AXA UK spokesman Phil Hickley cited the economic conditions of the last few years, greater life expectancy and extra costs involved in complying with regulations as the reasons behind the decision to alter the scheme. Current non-contributing members will have to hand over 2.5% of their salary as of October 2003, which will be increased to five percent in October 2004.
Directors and senior executives who already contribute three percent will see their levels raise to five percent in October.
AXA itself will be adding an extra seven million pounds to the pensions pot this year, which Hickley said would be significantly increased over the next two years.
The decision to force members of the final salary scheme to contribute has been met with outrage by employees and unions, as it is viewed essentially as a pay cut. AXA’s retort is that it is committed to offering a final salary scheme and does not wish to close it to new members.
Asked whether current members may prefer to continue not contributing - in line with the pay packages they were originally promised - and have new employees join a defined contribution scheme instead, Hickley said that that was perhaps “a little selfish” way of doing it. He reiterated AXA’s commitment to retaining a final salary scheme.
AXA also intends to raise its retirement age to 65 – but not for directors and senior executives who will be able to retire at 60. The increase will only affect service from October 2003 onwards.
The inconsistency of the increase in retirement age across staff has also outraged members, but Hickley insists that “the different package reflects the different employment markets”.
Unions have made it clear that they will not take the news lying down. Says Jerry Pickford, negotiating officer at finance union Unifi: “Despite what AXA may claim, they did not ‘consult’ in the true sense of the word with the unions and members about the changes. Rather we were just told.

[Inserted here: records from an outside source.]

{"compound": "reaction Al(C2H5)2(Cp)* → Al(C2H5)2* + (Cp)* on Al-terminated Al3Ta(110)", "method": "RPBE//rev-vdW-DF2", "remark": "this method puts whole depositions too far uphill", "reaction energy (each species adsorbed separately) [eV]": -0.77}
{"compound": "clean In2O3(111) (bixbyite, space group Ia-3)", "system": "C atom (in C2H5S; bonded to 3 H and C) of reacted EtSH (split into C2H5S (on In) and H (on O)), coverage 0.56 × 10¹⁴ cm⁻²", "method": "r2SCAN+rVV10", "remark": "other products may be lower", "bond length C-H [Å]": 1.09, "bond length C-C [Å]": 1.52, "height above the adsorbate-free surface's top heavy atom [Å]": 2.9}
{"compound": "Mo2N", "space_group": "I4_1/amd", "system": "random distribution of Si on the Mo sublattice, 3.1 defects per 100 lattice sites, i.e. 5% of the Mo sublattice, static lattice, directionally averaged", "method": "r2SCAN + Kubo-Greenwood on PBEsol geometries", "remark": "not checked against measurements; the perfect host distorts too; even the perfect host changes shape in PBEsol, so it may not keep this structure", "residual resistivity [μΩ cm]": 79.7, "residual resistivity per defect concentration [μΩ cm per % of sites]": 26}
{"compound": "clean Mo(110)", "system": "surface Mo atom (bonded to 10 Mo, and to C and Pt of the adsorbate; level with the adsorbate-free surface's top heavy atom) beside intact adsorbed Pt(MeCp)Me3, coverage 0.89 × 10¹⁴ cm⁻²", "method": "PBEsol ΔSCF on r2SCAN+rVV10 geometries", "remark": "its lab check passed, but had no case like this; partly dissociated, with a bond stretched by over 18%", "core-level Mo 3d5/2 binding energy (from the Fermi level, calibrated to one measured line) [eV]": 227.84, "core-level Mo 3d5/2 binding-energy shift (relative to the substrate's own line) [eV]": -0.06}
{"compound": "t-ZrO2 (112) slab in vacuum (P42/nmc, 8 cation layers)", "system": "Miller indices referred to a 3.6 × 3.6 × 5.2 Å cell, 3 NH3 adsorbed per 37 Å² surface cell on each side", "method": "r2SCAN+rVV10", "remark": "not checked against measurements; it may have no barrier to the lower form; only metastable", "spacing between cation layers 1 and 2 (counted from the surface, mean of both faces) [Å]": 1.608, "spacing between cation layers 2 and 3 (counted from the surface, mean of both faces) [Å]": 1.927, "spacing between cation layers 3 and 4 (counted from the surface, mean of both faces) [Å]": 1.776, "spacing between cation layers 4 and 5 (counted from the surface, mean of both faces) [Å]": 1.847}
{"compound": "substitutional F on the O site in amorphous In-Ga-O (In:Ga = 1:2)", "system": "replacing O that was bonded to Ga at 1.88, 1.94, 2.03 and 2.07 Å, Fermi energy at the conduction band edge, with respect to ½F2 and ½O2", "method": "DD-PBE0", "remark": "a learned potential made the glass; not checked against measurements; one site in one model; includes a lasting rearrangement of the glass", "formation energy (charge -1) [eV]": 0.39}
{"compound": "LaRh2P2", "space_group": "P4/nmm", "system": "r2SCAN structure", "method": "LAK + Boltzmann transport with a constant relaxation time", "remark": "the same calculation in r2SCAN missed its lab check on Hall coefficients for a constant mean free path; so anisotropic that a polycrystal's value can lie far from the mean", "ordinary weak-field Hall coefficient at 295 K (negative if electron-like) (field along a) [×10⁻¹⁰ m³/C]": 4.82, "ordinary weak-field Hall coefficient at 295 K (negative if electron-like) (field along c) [×10⁻¹⁰ m³/C]": 3.39, "ordinary weak-field Hall coefficient at 295 K (negative if electron-like) (averaged over directions) [×10⁻¹⁰ m³/C]": 4.35}
{"compound": "vacant O site near the boundary between non-crystalline SiO2 and non-crystalline InGaZnO4", "system": "a-InGaZnO4 side, 3.1 Å from interface 2, local coordination 1 Ga + 1 In + 1 Zn", "method": "HSE", "remark": "one site in one model; a metastable level; the glass itself may hold the carrier; not converged with the cell's size; a lower structure may be missing; this method missed its lab check; includes rebonding", "vertical level above valence band of amorphous InGaZnO4 (charge +1 to +2) [eV]": 1.02, "relaxation energy after the vertical transition (charge +1 to +2) [eV]": 1.42, "mass-weighted displacement ΔQ between the charge states (+2/+1) [amu^½ Å]": 8.9}
{"compound": "a free-standing (11-20) film of 3 cation layers cut from α (corundum, R-3c) Al2O3", "system": "indexed on a 4.8 × 4.8 × 13.0 Å cell, bare", "method": "r2SCAN+rVV10", "remark": "not checked against measurements; it may have no barrier to the lower form; only metastable", "spacing between cation layers 1 and 2 (counted from the surface, mean of both faces) [Å]": 2.363}
{"compound": "hydrogen interstitial (H_i) in amorphous In-Ga oxide with In:Ga = 1:5", "system": "averaged across sites", "method": "HISS + transition-state theory with r2SCAN prefactors", "remark": "a learned potential made the glass; not checked against measurements", "log10 of the lowest-barrier hop's rate per second (charge +1, the proton moves to another O, at 100 °C)": 1.9, "log10 of the lowest-barrier hop's rate per second (charge +1, the proton moves to another O, at 250 °C)": 5.1, "log10 of the lowest-barrier hop's rate per second (charge +1, the proton moves to another O, at 400 °C)": 6.8}
{"compound": "reaction Al(CH2CHCH2)(N(CH3)2)* → Al(N(CH3)2)* + CH2CHCH2* on Al/Co-terminated CoAl(110)", "method": "RPBE//rev-vdW-DF2", "remark": "this method puts whole depositions too far uphill", "reaction energy (each species adsorbed separately) [eV]": -0.66}
{"compound": "clean Ru(0001)", "system": "Cl atom (bonded to 3 Ru of the surface; one of 2 alike) of reacted InCl3 (split into ClIn (on Ru) and 2 × Cl (on Ru)), coverage 0.99 × 10¹⁴ cm⁻²", "method": "r2SCAN+rVV10", "remark": "other products may be lower", "shortest bond length Cl-Ru (to the surface) [Å]": 2.46, "longest bond length Cl-Ru (to the surface) [Å]": 2.48, "height above the adsorbate-free surface's top heavy atom [Å]": 1.9}
{"compound": "Ga2MgSc2", "space_group": "P4/mbm", "system": "structure optimized with r2SCAN", "method": "HSE", "ballistic conductance per area (across the (001) plane) [×10¹⁵ S/m²]": 0.542, "ballistic conductance per area (across the (100) plane) [×10¹⁵ S/m²]": 0.345, "ballistic conductance per area (across the (110) plane) [×10¹⁵ S/m²]": 0.346, "ballistic conductance per area (across the (101) plane) [×10¹⁵ S/m²]": 0.530, "ballistic conductance per area (across the (111) plane) [×10¹⁵ S/m²]": 0.510}
{"compound": "Pbcn-phase HfO2 with Pb substituting 3.12% of the cations, compensated by O vacancies at 1.56% of O sites", "system": "relaxed lattice parameters and positions (zero stress), one Hf31PbO63 SQS, no configurational averaging", "method": "HSE06 on r2SCAN+rVV10 geometries", "remark": "not checked against measurements", "energy relative to the polar Pca21 phase [meV per formula unit]": 4.4}
{"compound": "gaseous TeOF2⁻", "system": "doublet, anion of: difluorooxotellurium", "method": "ωB97X-D3(BJ)", "zero-point energy [eV]": 0.141}
{"compound": "diamond cubic Si", "system": "Ta in an interstitial position (Ta_i), μ_tot(q = +2) = 3 μB, μ_tot(q = +1) = 2 μB", "method": "DD-r2SCAN", "remark": "the spin is unsure; such values missed their lab check", "emission width at 0 K (electron capture at charge +2) [eV]": 0.11, "emission width at 0 K (hole capture at charge +1) [eV]": 0.11}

They are refusing to negotiate, but if taking 2.5% out of your pay-packet is not negotiable then what is?”
“Members have been asking the union to ballot for action, which we intend to do unless AXA enter into serious meaningful negotiations – not consultations – with us over the changes,” added Pickford.
AXA has around 5,000 active members in the UK. It is still unclear whether members of the final salary scheme employed with AXA Investment Managers will be affected.
AXA’s UK final salary scheme had a deficit of 429 million pounds under the FRS17 accounting standard as at the end of December 2002.